Often, when operators receive normal results in used oil analysis reports, they think it’s a sign that all is well and simply save the results and move on. Receiving normal results is great news, but it serves no purpose if operators pass over the opportunity to take a closer look.
It’s important to remember that the purpose of a comprehensive oil analysis program is to provide ongoing insights into lubricant and equipment performance. This data trends to be thoroughly analyzed and, done right, can help operators identify potential areas of concern for key equipment where corrective actions can be most impactful.
Paying attention to normal analysis results is necessary to identify in advance when abnormal conditions arise, understanding that such conditions could lead to premature component damage or even catastrophic failures if not addressed in time.
When you receive normal results, take a moment to compare within the previous report to identify any changes in the oil’s physical or chemical condition.

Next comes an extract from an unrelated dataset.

Relaxed structures: Ge/Si0.15625Ge0.71875Sn0.125 on Si0.03Ge0.97(001)

Each layer is strained to the substrate's lattice, and an alloy is one quasirandom cell.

For example, an increase in oil viscosity could signify that the system has started to run at higher temperatures than normal or that the application is overloaded, even if the increase in oil viscosity has not reached the limit for your application. The reason for changes in viscosity can vary, but to prevent potential damage, the reason needs to be identified and corrected as soon as possible.
Similar situations can occur with wear metals. For example, if you notice higher values of copper in your oil analysis results, along with a change in the oil viscosity, you might want to review the machine cooling system to monitor pipe condition, search for loose fittings and identify any unwarranted vibrations.
Common abnormal conditions that arise include diesel engines showing increased levels of silicon and iron, but failing to reach oil analysis alarm limits; or hydraulic oil analysis results showing an increase in water and copper, which can be a precursor of a future pump or valve failure.
Of course, if you see a sudden increase in any value, it could be due to an oversight in the findings of previous oil analysis results.
Will that always be the case? No. We still need to consider that many external factors can lead to unexpected damage. However, following a disciplined oil analysis program can help to anticipate situations that will help make operational failures the exception, not the rule.